Wednesday, January 16, 2013

New Review: Jennifer Horsman’s PASSIONS’ JOY and VIRGIN STAR – Two Tales of Worthy Heroes and Heroines in the Regency Era

These two romances are a duology...they go I'm reviewing them together for you.

PASSION'S JOY - Love on the Underground Railroad: an Unusual English lord and an American Minx.

For those of you who love Horsman’s novels, be sure and read this before VIRGIN STAR if you can, as this comes first. This one is set in 1818 in New Orleans and VIRGIN STAR is set five years later in 1823—together they tell the story of two virile and worthy heroes who consider themselves brothers. Both were raised in Ireland though only Seannesy, the hero of VIRGIN STAR, is Irish.

PASSION’S JOY tells the story of Lord Ramsey (“Ram”) Barrington and the 17-year-old New Orleans minx, Joy Claret Reubens, who is a “conductor” in the Underground Railroad in the early 19th century. Sending slaves north to freedom is a dangerous business as Joy discovers when she dresses like a boy and accompanies the slaves to the boat that will take them to freedom. While keeping watch over some bounty hunters for her accomplices, she is spotted by Ram who is taking a run in the woods. And, forever after her life is changed.

There are many things I love about Horsman’s writing: her detailed, believable plots, her action and adventure, the realism of the historical elements, her sexy strong heroes, her winsome heroines and her secondary characters. (Each of her characters has a backstory and often we learn this from their point of view as Horsman skillfully and often moves between points of view.) All that makes for a richer tale. I admire her ability to do that so seamlessly.

In this one, we have a hero who is a British lord but acts more like a pirate. Often, he plays the cad. (I warn you, there is spanking, rape and the intentional taking of an unborn child’s life.) He will definitely make you angry. Oh, he has a generous heart and does some really good things with Seannesy, but his treatment of our heroine is sometimes less than stellar. If you can handle that, it’s a worthy adventure that will definitely hold your interest.

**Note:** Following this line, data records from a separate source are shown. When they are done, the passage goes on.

TlAuI₆ [C2/m] by MACE-MPA-0 (machine-learned potential) → formation energy -0.38 eV per atom
Hf₂Zr₂CN [Cmmm], (100)-oriented surface, 11.3 Å thin film by r2SCAN meta-GGA → density of states N(E) averaged over approximately E_F ± 0.2 eV 0.650 states/eV per atom
BiInNi₂O₆ [R3], neutral V(O) center (next to 2 Ni), 40-atom supercell, referenced to the pure elements by HSE06 hybrid DFT (remark: doubtful: it includes the strain energy of another functional's geometry) → formation energy E_f -7.53 eV
ZrSn₃Se₈ [P2/m] by DFT-LDA (remark: doubtful: it includes the strain energy of another functional's geometry) → formation energy -0.53 eV per atom
Ag2HgBr4 [I-42m], (101) surface, 5.4 Å film by r2SCAN+SOC → electron affinity (EA) 4.19 eV
Zr₆In₂N [Fm-3m], O(N) center, 1 of 4 replaced by r2SCAN meta-GGA → lattice parameter along the a axis 9.003 angstrom, average bond length at the dopant site (6 nearest neighbors) 2.293 angstrom, relative change in volume per atom -0.140 %
TaTi2SnSe8 [P3m1], neutral Se vacancy (site 5 of 8), 36-atom cell by rVV10 → density of states N(E) averaged over approximately E_F ± 0.4 eV 0.420 states/eV per atom
TiNbNi2Si4 [P4mm], neutral Si vacancy (site 2 of 3), 32-atom cell by HSE06 hybrid DFT → density of states N(E) averaged over approximately E_F ± 0.4 eV 0.463 states/eV per atom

{"compound": "C49-titanium disilicide", "system": "T = 300 K", "experimental value": "TiSi2 (orthorhombic, Fddd): thermal conductivity 0.46 W/(cm K); TiSi2 (ε): thermal conductivity 46.4 W/(m K) (293 K)", "method": "r2SCAN", "remark": "metallic, and in good metals electrons carry most of the heat; the lattice part leaves out scattering by electrons, so may be too high", "electronic heat conductivity λe at room temperature by the Wiedemann–Franz–Lorenz law [W/mK]": 43, "κL,a [W/mK]": 44, "κL,b [W/mK]": 19, "phonon thermal conductivity parallel to c [W/mK]": 52}
{"compound": "Cu₂InGaTe₄", "space_group": "I4̄", "method": "r²SCAN+rVV10", "atomic volume [Å3/atom]": 28.3}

crystal; case; theory; theoretical energy of the lowest unoccupied state relative to the highest occupied state [eV]
wurtzite ZnS; Fe-for-Zn substitution (FeZn), 25% Fe; TPSS; 0.000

Computed values

Task: estimate the PBE0@PBE result for In2SeS in P-6m2.
Answer: calculated direct gap E_g,dir 1.930 eV

As measured, Zn0.8Mg0.2O (alloy, Fm-3m) has a smallest direct gap of 4.73 eV (film, abstract says band gap).
Task: estimate the HSE06 result for MgZn4O5 in Immm (-1% biaxial strain in the (001) plane).
Answer: calculated direct gap E_g,dir 3.167 eV

Task: estimate the r2SCAN result for CsSbH in C2/m.
Answer: calculated direct gap E_g,dir 0.799 eV

Q: What does HSE06 give for SrPbMo2O8 in I-4 (+0.8% uniaxial strain parallel to [001])?
A: The calculated direct gap E_g,dir is 4.741 eV, the elastic strain energy is 0.140 meV per atom and the uniaxial normal stress (compression negative) is 0.571 GPa.

Q: What does DD-r2SCANH give for ordered AlAs0.8Sb0.2 in I-4 (+1.5% uniaxial strain parallel to [001])?
A: The calculated direct gap E_g,dir is 2.453 eV.

Q: What does PBEsol give for ScAl2Ga2N5 in I-4m2 (+0.5% biaxial strain in the (001) plane)?
A: The calculated direct gap E_g,dir is 2.474 eV.

Experimentally, Se0.5Te0.5 (alloy, P3121) has an optical gap of 0.75 eV (approximate, nominal composition, optical absorption).
Q: What does GLLB-SC give for TeSe in P1 (remark: doubtful: the step to a band edge, which was taken from another method's bands, may not hold here)?
A: The calculated direct gap E_g,dir is 1.472 eV.

Q: What does HSE06 give for ordered Ga0.5Al0.5P0.5As0.5 in Pmm2 (at 3 gigapascals)?
A: The calculated direct gap E_g,dir is 2.125 eV.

Calculated properties

compound  symmetry  system  theory  remark  calculated minimum direct band gap [eV]  experimental value
SiO2(110)  No. 20  12.9 Å thin film  GGA-PBEsol  -  2.383  bulk SiO2 (P42/mnm): optical gap = 8.75 eV (single crystal, 290 K, optical absorption threshold)
trigonal Te(0001)  -  11.9 Å thin film  HSE06 hybrid DFT  doubtful  0.931  bulk Te (P3121): band gap = 0.33 eV (298 K)
Sn2GeSe6  No. 148  2D slab, 2 monolayers  PBE+D3(BJ)  -  0.547  -
CaMgO4  P21/c  -  DFT-LDA  -  3.483  -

Simulation summary

Calculations on CsRbO (space group R3m) with HSE06 yield a calculated minimum direct energy gap of 2.02 eV, a theoretical density of 3.77 g/cm³ and an energy relative to competing phases of 8 meV per atom. With r2SCAN, we obtain for TiPtSb (space group F-43m) an E(lowest non-FM order) − E(FM) of 37 meV per magnetic atom.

Re$_8$CuBe$_5$ (P4/mmm); r2SCAN; volume 12 Å³ per atom
NaGeNbO5 (Cc); r²SCAN+rVV10; volume 13 Å³ per atom; vs experimental value: NaGeNbO5 (P21/c): volume = 12.87 Å³/atom (diffraction)
BPH$_4$ (P3$_1$); r²SCAN+rVV10; volume 11 Å³ per atom
MnAl$_6$C$_5$ (P2/c); r2SCAN; volume 11 Å³ per atom
GdLuO$_2$(O$_2$) (Cm); r2SCAN; volume 13 Å³ per atom
In$_7$As$_5$S$_3$ (Cm); r²SCAN+rVV10; volume 28 Å³ per atom
Ta$_6$Si$_5$ (Ibam); r2SCAN; volume 15 Å³ per atom
Zn$_2$GeSiSb$_4$ (I-4); HSE06; volume 28 Å³ per atom
Li$_3$BaYCd$_2$Sb$_4$ (P3m1); r2SCAN; volume 27 Å³ per atom
YIn11N12 (Pmc21); r²SCAN+rVV10; volume 16 Å³ per atom
MnCoNi$_6$ (P4/mmm); r2SCAN; volume 11 Å³ per atom
G-type Nd$_2$Si$_2$O$_7$; r2SCAN; volume 14 Å³ per atom; vs experimental value: Nd2Si2O7 (P212121): volume = 13.84 Å³/atom (diffraction)
BaCu$_{14}$O$_8$ (P3$_1$21); r²SCAN+U; volume 14 Å³ per atom
Li$_2$TiO$_3$ (Imm2); r²SCAN+U; volume 9 Å³ per atom; vs experimental value: Li2TiO3 (C2/c): volume = 8.86 Å³/atom (diffraction)
Ho$_6$PoO$_{12}$ (R-3); r2SCAN; volume 14 Å³ per atom
TbAlB4 (Pbam); r2SCAN; volume 10 Å³ per atom
AgCd2Te2I (Cmc21); r2SCAN; volume 35 Å³ per atom
Tl$_2$SnI$_6$ (Fm-3m); r2SCAN; volume 42 Å³ per atom
In$_2$Ga$_2$GeO$_5$N$_2$ (P6$_3$mc); r2SCAN; volume 11 Å³ per atom
1T-SiTe$_2$ (P-3m1); r²SCAN+rVV10; volume 28 Å³ per atom
B$_2$P$_2$O$_7$F$_2$ (P1); r2SCAN; volume 11 Å³ per atom
TiNb2Al (P42/mmc); r2SCAN; volume 17 Å³ per atom
LiCu$_2$VO$_4$ (Pmn2$_1$); HSE06; volume 11 Å³ per atom
AuCl (I4$_1$/amd); r2SCAN; volume 26 Å³ per atom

Calculated properties

## orthorhombic PbV$_{5}$ (Cmmm)
PET-OMat-S (machine-learned potential) results
remark: without LO-TO splitting
highest Γ-point phonon frequency: 305 cm⁻¹

## cubic BaO$_{3}$Os, at 16 GPa
CHGNet 0.3.0 (machine-learned potential) results
volume per atom: 12.5 Å^3/atom

## tetragonal As$_{5}$GaIn$_{4}$ (I$\bar{4}$)
PBEsol results
lowest q = 0 optical phonon frequency ν$_{opt}$ (minus sign if imaginary): 60.11 cm⁻¹

## In5GaAsPSb4 (Cm), +1% uniaxial strain along [100]
r2SCAN results
volume per atom: 31.4 Å^3/atom

## cubic Cu$_{3}$Ta (Fm$\bar{3}$m)
TM results
average DOS within approximately ±0.2 eV of the Fermi level: 0.357 states/eV per atom
mean Fermi velocity ⟨v$_{F}$⟩: 4.485 10⁵ m/s

## monoclinic InS (C2/m)
DD-RSH-CAM results
calculated band gap: 1.97 eV
experiment: InS (Pnnm): band gap 1.9 eV (single crystal, 300 K, optical measurements)

## cubic CaF$_{6}$Pd (Fm$\bar{3}$m), +2% biaxial strain in the (111) plane
r2SCAN results
lattice constant a: 8.310 Å
density ρ: 3.020 g/cm³
mean nearest-neighbour (NN) spacing: 1.951 Å
shortest F–neighbor distance in the first coordination shell: 1.909 Å
distance from fluorine to the furthest atom in its first coordination sphere: 1.909 Å
lattice strain perpendicular to the (111) planes: -3.124 %
experiment: unstrained CaF6Pd (LiSbF6 type, R-3): density 3.81 g/cm³ (X-ray)

## trigonal BiF$_{6}$LiZn (P3)
SevenNet-0 (machine-learned potential) results
lowest q = 0 optical phonon frequency ν$_{opt}$ (minus sign if imaginary): 64.84 cm⁻¹

## Rh4Ni (I4/m)
HSE06 results
C$_{33}$: 354.4 GPa
C$_{44}$: 166.1 GPa
ν (Hill average): 0.330
polycrystalline P-wave velocity: 5.872 km s⁻¹
aggregate shear-wave velocity V$_{S}$: 2.957 km s⁻¹
θ$_{D}$ from elastic constants: 420.4 K

## SrTe (P63/mmc), at 1.5 GPa
optB88-vdW results
remark: without LO-TO splitting
highest Γ-point phonon frequency: 173 cm⁻¹

## tetragonal MgSe$_{5}$Zn$_{4}$ (I$\bar{4}$m2), -3% biaxial strain in the (001) plane
HISS results
calculated band gap: 3.07 eV

## BaLuO6Br (P312)
PBEsol results
volume per atom: 15.5 Å^3/atom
{"formula": "Sn2SiGe3", "sg": "P3m1, no. 156", "case": "Sb at the Sn position (next to 4 Sn), substitution level 1/12", "xc": "PBE", "cell parameter a [Å]": 4.220, "average of the 4 shortest interatomic distances from the doping site [Å]": 2.832, "per-atom volume change ΔV/V0 [%]": 0.355}
{"formula": "ordered Cd0.5Zn0.5S0.75Te0.25", "sg": "P3m1, no. 156", "case": "Cl at the Te position, substitution level 1/4", "xc": "PBE", "cell parameter a [Å]": 4.078, "c [Å]": 13.90, "average of the 4 shortest interatomic distances from the doping site [Å]": 2.746, "per-atom volume change ΔV/V0 [%]": -1.146}
{"formula": "ordered Ga0.8Al0.2Sb", "sg": "Cm, no. 8", "xc": "PBE", "cell parameter a [Å]": 7.623, "lattice parameter b [Å]": 4.401, "c [Å]": 18.12}
{"formula": "Al5GaN6", "sg": "P31m, no. 157", "case": "Cd at the Al position (site 2 of 2), 6.67% Cd doping", "xc": "PBEsol", "cell parameter a [Å]": 5.443, "c [Å]": 5.095, "average of the 4 shortest interatomic distances from the doping site [Å]": 2.159, "per-atom volume change ΔV/V0 [%]": 2.510}
{"formula": "CoPtNi", "sg": "P3m1, no. 156", "xc": "PBEsol", "cell parameter a [Å]": 2.622, "c [Å]": 6.194}
{"formula": "Mn2Mo3O8", "sg": "P6_3mc, no. 186", "xc": "PBEsol", "remark": "not the ground state; doubtful: this method may have relaxed the cell to another structure than the given one", "cell parameter a [Å]": 5.750, "c [Å]": 10.62, "observed": "a = 5.795, c = 10.265 Å (12 K, X-ray powder diffraction)"}
{"formula": "Ru5Rh", "sg": "Pmm2", "case": "Pt substituting for Ru (site 4 of 7), 10% Pt", "xc": "PBE", "cell parameter a [Å]": 2.729, "lattice parameter b [Å]": 12.97, "c [Å]": 4.732, "average of the 12 shortest interatomic distances from the doping site [Å]": 2.729, "per-atom volume change ΔV/V0 [%]": 1.141}
{"formula": "wurtzite magnesium oxide", "xc": "PBEsol", "cell parameter a [Å]": 3.303, "c [Å]": 5.024, "D_calc [g/cc]": 2.820, "mean NN distance [Å]": 1.976, "separation of the closest pair of atoms [Å]": 1.976, "observed": "MgO (Fm-3m): density = 3.58 g/cm³ (Irtran 5)"}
{"compound": "HfZr4CN4", "space_group": "R3m", "system": "+0.5% uniaxial strain along [1-100]", "method": "r²SCAN", "mean atomic volume [Å³/atom]": 12.2}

Computed values

Sc$_2$SSe$_2$ (Immm) / PET-MAD-S 1.6+D3(BJ) (machine-learned potential) / formation energy: -2.07 eV per atom
Ti$_6$AlInN$_2$ (Fm$\bar{3}$m) / DFT-HSE06 / computed band gap: 0.00 eV
Ta$_2$N (P6$_3$/mmc), with the lattice vectors of Mo$_2$N / DFT-HSE06 (remark: without LO-TO splitting) / highest zone-center phonon frequency: 753 cm⁻¹
Sr$_3$Si$_5$ (P$\bar{6}$2m) / mBEEF / volume: 25.6 Å³ per atom
Cu$_2$SiSe$_3$ (Imm2) / DFT (LDA) / density of states within about 0.2 eV of the Fermi level: 0.098 states/eV per atom
ordered Zn$_{0.75}$Cd$_{0.25}$O (Pm$\bar{3}$m) / vdW-DF3-opt2 / transverse speed of sound in a polycrystal: 2.859 km/s / elastic Debye temperature: 431.1 K
LaYMn$_2$Ru$_2$P$_4$ (C222) / HSE03 / computed band gap: 0.00 eV
SnGe$_8$C (R3m) / PET-OMAD-S (machine-learned potential) (remark: without LO-TO splitting) / highest zone-center phonon frequency: 606 cm⁻¹
RuW2N3 (R32) / HSE03+SOC / computed band gap: 0.00 eV
Mg3Y2O6 (R3m) / DFT-r2SCAN / formation energy: -3.17 eV per atom
Nb2Ag (C2/m) / DFT-r2SCAN / computed band gap: 0.00 eV
HfSnPtSe6 (R3), -2.4% biaxial strain in the (0001) plane / r²SCAN+D3(BJ) / lattice constant a: 6.319 Å / lattice constant c: 18.89 Å / density: 7.367 g/cm³ / mean distance to the nearest neighbour: 2.557 Å / shortest distance from Pt to its first shell of neighbours: 2.525 Å / longest distance from Pt to its first shell of neighbours: 2.527 Å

DFT results

Cd2AuGaSe4 (I-42m), keeping the Mg2AuGaSe4 lattice by DFT (r2SCAN) -> mean nearest-neighbour distance 2.467 Å, average of the 4 shortest interatomic distances from the Cd site 2.604 Å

With rSCAN, we obtain for As3P (space group Cm, no. 8) (remark: doubtful: it includes the strain energy of another functional's geometry) an energy of formation of 0.06 eV per atom. Calculations on a (11-20)-oriented PbHgS2 surface (space group R3m, no. 160) (6.1 Å thin film) with LAK (remark: doubtful: it includes the strain energy of another functional's geometry) yield a surface energy of 0.27 J/m².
Within DFT (LDA), Zn5STe4 (I-4, tetragonal) is found to have a stiffness matrix element C13 of 47.92 GPa, a stiffness matrix element C33 of 84.27 GPa, a stiffness matrix element C44 of 37.73 GPa, a Poisson's ratio from the Hill-averaged bulk and shear moduli of 0.297, a longitudinal sound speed in the polycrystalline material of 4.146 km/s and a polycrystalline shear wave velocity of 2.228 km/s.
Be3CdZn3Te7 (R3m, rhombohedral) was studied in DFT (PBEsol), where its stiffness matrix element C13 equals 29.93 GPa, its stiffness matrix element C33 equals 107.2 GPa, its stiffness matrix element C44 equals 22.92 GPa, its Poisson's ratio from the Hill-averaged bulk and shear moduli equals 0.283, its longitudinal sound speed in the polycrystalline material equals 3.951 km/s and its polycrystalline shear wave velocity equals 2.172 km/s.
VMoC2 (R3m) was studied in hybrid DFT (HSE06), where its stiffness matrix element C13 equals 226.7 GPa, its stiffness matrix element C33 equals 719.9 GPa, its stiffness matrix element C44 equals 221.1 GPa, its Poisson's ratio from the Hill-averaged bulk and shear moduli equals 0.238, its longitudinal sound speed in the polycrystalline material equals 9.453 km/s and its polycrystalline shear wave velocity equals 5.542 km/s.
RbNaMgSe2 (I-4m2, tetragonal) was studied in DFT (PBEsol), where its stiffness matrix element C13 equals 9.68 GPa, its stiffness matrix element C33 equals 31.42 GPa, its stiffness matrix element C44 equals 3.37 GPa and its Poisson's ratio from the Hill-averaged bulk and shear moduli equals 0.314.
CaAg2S2 (P-3m1, trigonal) was studied in DFT (PBEsol), where its stiffness matrix element C13 equals 49.52 GPa, its stiffness matrix element C33 equals 103.9 GPa, its stiffness matrix element C44 equals 33.15 GPa, its Poisson's ratio from the Hill-averaged bulk and shear moduli equals 0.313, its longitudinal sound speed in the polycrystalline material equals 4.560 km/s and its polycrystalline shear wave velocity equals 2.380 km/s.
InGa3P3Sb (P3m1, trigonal) was studied in hybrid DFT (HSE06), where its stiffness matrix element C13 equals 32.37 GPa, its stiffness matrix element C33 equals 159.6 GPa, its stiffness matrix element C44 equals 34.71 GPa, its Poisson's ratio from the Hill-averaged bulk and shear moduli equals 0.251, its empirically estimated Vickers hardness equals 6.391 GPa and its longitudinal sound speed in the polycrystalline material equals 5.198 km/s.
Sc2RuCo (P4/mmm) was studied in DFT (PBEsol), where its stiffness matrix element C13 equals 85.75 GPa, its stiffness matrix element C33 equals 253.6 GPa, its stiffness matrix element C44 equals 55.09 GPa, its direction-averaged Drude plasma frequency equals 5.208 eV, its ω_p (basal plane) equals 5.156 eV and its c-axis Drude plasma frequency equals 5.312 eV.
AlSnTe3 (P-31m, trigonal) was studied in optPBE-vdW, where its stiffness matrix element C13 equals 6.27 GPa, its stiffness matrix element C33 equals 21.63 GPa, its stiffness matrix element C44 equals 1.03 GPa and its Poisson's ratio from the Hill-averaged bulk and shear moduli equals 0.342.
Ga5AlP2As4 (R3, rhombohedral) was studied in DFT (PBEsol), where its stiffness matrix element C13 equals 32.83 GPa, its stiffness matrix element C33 equals 163.9 GPa, its stiffness matrix element C44 equals 36.18 GPa, its Poisson's ratio from the Hill-averaged bulk and shear moduli equals 0.251, its empirically estimated Vickers hardness equals 6.729 GPa and its longitudinal sound speed in the polycrystalline material equals 5.351 km/s.
Within GFN1-xTB (tight binding), Cu2ZnI4 (P-42m, tetragonal) is found to have a stiffness matrix element C13 of 19.41 GPa, a stiffness matrix element C33 of 37.62 GPa, a stiffness matrix element C44 of 16.97 GPa, a Poisson's ratio from the Hill-averaged bulk and shear moduli of 0.285, a longitudinal sound speed in the polycrystalline material of 2.853 km/s and a polycrystalline shear wave velocity of 1.566 km/s.
Within DFT (PBEsol), Zn3STe2 (P3m1, trigonal) is found to have a stiffness matrix element C13 of 33.45 GPa, a stiffness matrix element C33 of 106.7 GPa, a stiffness matrix element C44 of 22.50 GPa, a Poisson's ratio from the Hill-averaged bulk and shear moduli of 0.300, a longitudinal sound speed in the polycrystalline material of 4.106 km/s and a polycrystalline shear wave velocity of 2.193 km/s.
RbCsIn2Se4 (P-6m2, hexagonal) was studied in DFT (PBEsol), where its stiffness matrix element C13 equals 23.02 GPa, its stiffness matrix element C33 equals 70.33 GPa, its stiffness matrix element C44 equals 18.71 GPa, its Poisson's ratio from the Hill-averaged bulk and shear moduli equals 0.296, its longitudinal sound speed in the polycrystalline material equals 3.384 km/s and its polycrystalline shear wave velocity equals 1.821 km/s.
HfSeH2 (R-3m, rhombohedral) was studied in optB88-vdW, where its stiffness matrix element C13 equals 12.91 GPa, its stiffness matrix element C33 equals 56.30 GPa, its stiffness matrix element C44 equals 10.49 GPa and its Poisson's ratio from the Hill-averaged bulk and shear moduli equals 0.286.
Within DFT (PBEsol), NiPtPb2 (P-3m1, trigonal) is found to have a stiffness matrix element C13 of 81.59 GPa, a stiffness matrix element C33 of 203.7 GPa, a stiffness matrix element C44 of 53.56 GPa, a Poisson's ratio from the Hill-averaged bulk and shear moduli of 0.335, a longitudinal sound speed in the polycrystalline material of 3.429 km/s and a polycrystalline shear wave velocity of 1.707 km/s.
Hf2WAu (P4/mmm, tetragonal) was studied in vdW-DF3-opt2, where its stiffness matrix element C13 equals 133.5 GPa, its stiffness matrix element C33 equals 202.0 GPa, its stiffness matrix element C44 equals 69.59 GPa, its Poisson's ratio from the Hill-averaged bulk and shear moduli equals 0.347, its longitudinal sound speed in the polycrystalline material equals 3.840 km/s and its polycrystalline shear wave velocity equals 1.858 km/s.
Within DFT (r2SCAN), calcium thioaluminate (I422, tetragonal) is found to have a stiffness matrix element C13 of 20.49 GPa, a stiffness matrix element C33 of 149.8 GPa, a stiffness matrix element C44 of 27.99 GPa, a Poisson's ratio from the Hill-averaged bulk and shear moduli of 0.256, a longitudinal sound speed in the polycrystalline material of 5.702 km/s and a polycrystalline shear wave velocity of 3.266 km/s.
Within DFT (PBEsol), LiMoCl6 (R-3, rhombohedral) is found to have a stiffness matrix element C13 of 10.61 GPa, a stiffness matrix element C33 of 41.05 GPa, a stiffness matrix element C44 of 12.06 GPa, a largest atomic spin magnetic moment of 0.740 Bohr magnetons, a Poisson's ratio from the Hill-averaged bulk and shear moduli of 0.233 and a longitudinal sound speed in the polycrystalline material of 3.323 km/s.
Within DFT (PBEsol), PbGaAlO4 (P4/nbm, tetragonal) is found to have a stiffness matrix element C13 of 28.55 GPa, a stiffness matrix element C33 of 271.4 GPa, a stiffness matrix element C44 of 17.87 GPa, a Poisson's ratio from the Hill-averaged bulk and shear moduli of 0.330, a longitudinal sound speed in the polycrystalline material of 4.333 km/s and a polycrystalline shear wave velocity of 2.185 km/s.
Within DFT (r2SCAN), HfAlC2 (P4/mmm, tetragonal) is found to have a stiffness matrix element C13 of 119.5 GPa, a stiffness matrix element C33 of 367.4 GPa, a stiffness matrix element C44 of 95.75 GPa, a Poisson's ratio from the Hill-averaged bulk and shear moduli of 0.268, a longitudinal sound speed in the polycrystalline material of 6.643 km/s and a polycrystalline shear wave velocity of 3.741 km/s.
CsLuSTe (R3m, rhombohedral) was studied in DFT (PBEsol), where its stiffness matrix element C13 equals 22.74 GPa, its stiffness matrix element C33 equals 78.65 GPa, its stiffness matrix element C44 equals 24.38 GPa, its Poisson's ratio from the Hill-averaged bulk and shear moduli equals 0.245, its longitudinal sound speed in the polycrystalline material equals 3.345 km/s and its polycrystalline shear wave velocity equals 1.944 km/s.
MgCdZn2Te4 (P-42m, tetragonal) was studied in DFT (PBEsol), where its stiffness matrix element C13 equals 36.68 GPa, its stiffness matrix element C33 equals 61.41 GPa, its stiffness matrix element C44 equals 22.51 GPa, its Poisson's ratio from the Hill-averaged bulk and shear moduli equals 0.327, its longitudinal sound speed in the polycrystalline material equals 3.560 km/s and its polycrystalline shear wave velocity equals 1.803 km/s.
K2PbGeBr6 (R3) was studied in DFT (LDA) (remark: doubtful: it relaxed to a cell whose proportions differ from the given one's by over 8%), where its stiffness matrix element C13 equals 22.29 GPa, its stiffness matrix element C33 equals 24.43 GPa, its stiffness matrix element C44 equals 9.00 GPa, its Poisson's ratio from the Hill-averaged bulk and shear moduli equals 0.385, its longitudinal sound speed in the polycrystalline material equals 2.835 km/s and its polycrystalline shear wave velocity equals 1.227 km/s.
Within DFT (PBEsol), Li2SiTeO6 (R3, rhombohedral) is found to have a stiffness matrix element C13 of 13.48 GPa, a stiffness matrix element C33 of 106.5 GPa, a stiffness matrix element C44 of 12.30 GPa and a Poisson's ratio from the Hill-averaged bulk and shear moduli of 0.302.
NaLiSn2Cl6 (R3, rhombohedral) was studied in hybrid DFT (HSE06), where its stiffness matrix element C13 equals 3.22 GPa, its stiffness matrix element C33 equals 11.38 GPa, its stiffness matrix element C44 equals 3.83 GPa, its Poisson's ratio from the Hill-averaged bulk and shear moduli equals 0.282, its longitudinal sound speed in the polycrystalline material equals 2.263 km/s and its polycrystalline shear wave velocity equals 1.246 km/s.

VIRGIN STAR – Shipboard Romance with a Twist

VIRGIN STAR is another of Horsman’s shipboard historical romances, but this one has an Irish hero and a heroine who doesn’t know who she is. Be sure to read it before PASSION’S JOY, the sequel.

Set in 1823, this is the story of a young Englishwoman who, as a child, was taken from England to Malacca near the South China Sea. (We don’t know why for most of the book.) When the story opens, she is 21 and has been beaten and dumped on the doorstep of Captain Sean Seanessy, a wealthy Irish sea captain living in opulent splendor in England where he’s become an asset to the British government. A man of the world who takes his pleasure wherever he finds it, Seanessy is smitten by the girl with amnesia who wears only a ruby necklace he calls the “virgin star.” He names her Shalyn after the wind fairies of Ireland. She has no memory save for Malacca and the nightmares that haunt her of a beach with human skulls stuck in the sand. Seanessy is intrigued when he discovers the intelligent, well-educated young woman has been trained in Oriental fighting techniques, and of course, his attraction is immediate.

Consumed with an assignment from the British government to destroy a cache of opium held on an island near Malacca by a French duke, Seanessy has no time for the troublesome young woman. He believes the French duke has already made an attempt on the life of his half brother and his wife. It’s a game of cat and mouse that finally leads to Seanessy’s sailing for Malacca unaware that Shalyn has stowed away onboard. As they sail toward the duke’s island, Shalyn’s memories begin to return, both those of England as a child and in Malacca.

Horsman has created a wonderful set of characters in Seanessy’s crew, including a big dog named Oliver who takes a liking to Shalyn. There’s enough historical detail to satisfy the romance reader who likes more than “wallpaper” history and enough chemistry between Seanessy and Shalyn to make for an intriguing romance. (We don’t learn her true identity until late in the book.)

Note: Both the hero and heroine have light hair, the heroine’s described as golden blonde, notwithstanding the redhead on the cover.